Directions for this task ->
Using the thread on emulation error codes below, please answer these questions briefly.
1. How does the key have to be set up for emulation to fail?
2. Which signal will do_general_protection issue to the user space?
3. In the UMIP off case, what kind of fault would "this particular error" be in theory?

[Selected extract — start]

Exactly.  This is correct behavior unless the key happens to be set up
so it can be executed but not read, in which case emulation will fail.

>>
>> > +       nr_copied = sizeof(buf) - not_copied;
>> > +       /*
>> > +        * The decoder _should_ fail nicely if we pass it a short buffer.
>> > +        * But, let's not depend on that implementation detail.  If we
>> > +        * did not get anything, just error out now.
>> > +        */
>> > +       if (!nr_copied)
>> > +               return -EFAULT;
>>
>> If the caller cares about EINVAL vs EFAULT, it cares because it is
>> considering changing the signal to a fake page fault.  If so, then
>> this should be EINVAL -- failure to read the text should just prevent
>> emulation.
>
> I see. The caller in this case do_general_protection, which will issue a
> SIGSEGV to the user space anyways. I don't think it cares about the
> EINVAL vs EFAULT. It does care about whether the emulation was
> successful.

Maybe just make it return bool then?  But fixing up the return codes
would be fine, too.  I just think that, if it returns int, the value
should be meaningful.

>> > +               if (nr_copied  > 0)
>> > +                       return -EFAULT;
>>
>> This should be the only EFAULT case.
> Should this be EFAULT event if the caller cares only about successful
> (return 0) vs failed (return non-0) emulation?

In theory this particular error would be a page fault not a general
protection fault (in the UMIP off case).  If you were emulating it
extra carefully, you could change the signal accordingly.  But, as I
said, I really doubt this matters.

[Selected extract — finish]
[Given records — start]

Computed values

B-for-Si substitution at the (131) twin interface in TiSi2 with the C54 structure, area per solute 0.73 nm², axis convention a < b < c
functional: PBEsol
remark: not checked against measurements
Rice-Wang change in the work of separation per solute atom (negative if embrittling) (solute left where the cleavage finds it): 0.02 eV

amorphous SiO2 with 4.1 OH per nm², MoO2Br2 adsorbed on a full inhibitor layer of bis(dimethylamino)dimethylsilane (bound by SiMe2(NMe2)2 + H* → SiC4H12N* + C2H7N; 2.1 per nm²), less one molecule per cell,, 1.45 nm² cell
functional: r²SCAN+rVV10
remark: not checked against measurements; one patch of a glass that a learned potential made; the reference layer relaxed to a lower form; the slab has a lower form
molecular adsorption energy (negative if bound): -0.78 eV

hydrogen loss from adsorbed Si3H8 (Si3H8* → SiH3SiH2SiH2* + H*) on the Mo/Si-terminated (110) slab of tetragonal MoSi2
functional: harmonic transition-state theory on optB88-vdW//rev-vdW-DF2
remark: the same calculation in rev-vdW-DF2 missed its lab check on barriers; a bond is so stretched that an adsorbate may be little more than its pieces; it probably has a faster way to split
log10 of the backward rate constant in s⁻¹ (300 °C, per site at unit coverages): 4.4

B-substituted wurtzite GaN (20.8% cation-site substitution), unstressed, disorder represented by a single Ga38B10N48 quasirandom cell
functional: LDA
remark: not checked against measurements
lattice constant a: 3.019 Å
lattice constant c: 4.968 Å

amorphous InGaZnO4 (cooled at 3 K/ps), In atom (bonded to 5 O and 1 H; to 6 O without the defect; 2.03 Å from the defect) at an O vacancy holding one H (charge +1; as H on metal; the missing O was bonded to 1 In and 2 Ga; nearest metals Ga at 1.5 Å, Ga at 2.0 Å, In at 2.5 Å, In at 3.2 Å and Ga at 3.6 Å)
functional: LAK on r²SCAN geometries
remark: such values missed their lab check, which had only other elements; a learned potential made the glass; includes a lasting rearrangement of the glass
quadrupole coupling C_Q of ¹¹⁵In: -221 MHz

corundum (Al2O3), iron at the aluminum position, charge +2, spin 3/2, about C3 symmetry, nucleus: Al with 6 O at 1.82 to 2.03 Å, 2.68 Å from the atom with the most spin
functional: PBEsol on HSE06 geometries
remark: the isotropic part lacks core polarization
isotropic ²⁷Al hyperfine coupling a: 1.80 MHz
axial ²⁷Al hyperfine coupling b (A∥ = a + 2b): 0.97 MHz

Ru(0001)-p(2×2)-O (θ = 1/4, hcp sites), surface Ru atom (bonded to 9 Ru, and to F of the adsorbate; 1.2 Å below the adsorbate-free surface's top heavy atom; one of 2 alike) beside intact adsorbed WF6, θ = 0.99 nm⁻²
functional: r²SCAN on r²SCAN+rVV10 geometries
remark: partly dissociated, with a bond stretched by over 18%; a bond of the surface opens
Bader charge of Ru (ground state): 0.26 e
Bader charge of Ru (with the core hole, counting its charge): -0.05 e
range of the initial-state Ru 3d5/2 shifts over the like atoms (highest less lowest): 0.15 eV

gas-phase reaction P(OMe)3 → PH(OMe)2 + HCHO
functional: r²SCAN-D4//PBE0-D3(BJ)
remark: not checked against measurements
activation enthalpy at 298 K (one step): 245.2 kJ/mol

one F atom replacing one O atom in amorphous In-Ga-Zn oxide (In:Ga:Zn atomic ratio 10:1:1), EF at CBM, vs. ½F2 and ½O2, original O-site coordination: 1 Ga (1.87 Å) + 2 In (2.19, 2.31 Å)
functional: HSE06 (relaxed in HSE06)
remark: a learned potential made the glass; not checked against measurements; one site in one model
formation energy (charge +1): -1.34 eV

zinc-blende BAs, hydrogen at the arsenic position, neutral, H relaxed off-center, defect concentration 1 × 10²⁰ cm⁻³
functional: r²SCAN + T-matrix and Boltzmann transport
remark: this method missed its lab check
reduction of the lattice thermal conductivity at 300 K: 93 %
added thermal resistivity at 300 K: 9.2 m K/kW

hexagonal aluminum nitride AlN in P6_3mc, shear displacement of 1/3[-12-10] across the (10-10) slip plane, glide between the more closely spaced pair of atomic layers, 0.90 Å apart
functional: PBEsol on r²SCAN geometries
remark: not checked against measurements
unstable stacking fault energy (relaxed only along the normal): 4043 mJ/m²

loss of H⁺ and H2O from the neutral complex [AgCl(H2O)2] to form [AgCl(OH)]⁻ in water
functional: LC-ωPBE-D3(BJ)/SMD//B3LYP-D4 with no outer waters and a literature proton hydration energy
remark: the same calculation in ωB97M-V/SMD missed its lab check; the method's mean absolute error on like measurements is 4.1 log units
pKa at 25 °C: 12.5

[Given records — finish]

Answer to this exercise ->
1. So it can be executed but not read.
2. SIGSEGV.
3. A page fault, not a general protection fault.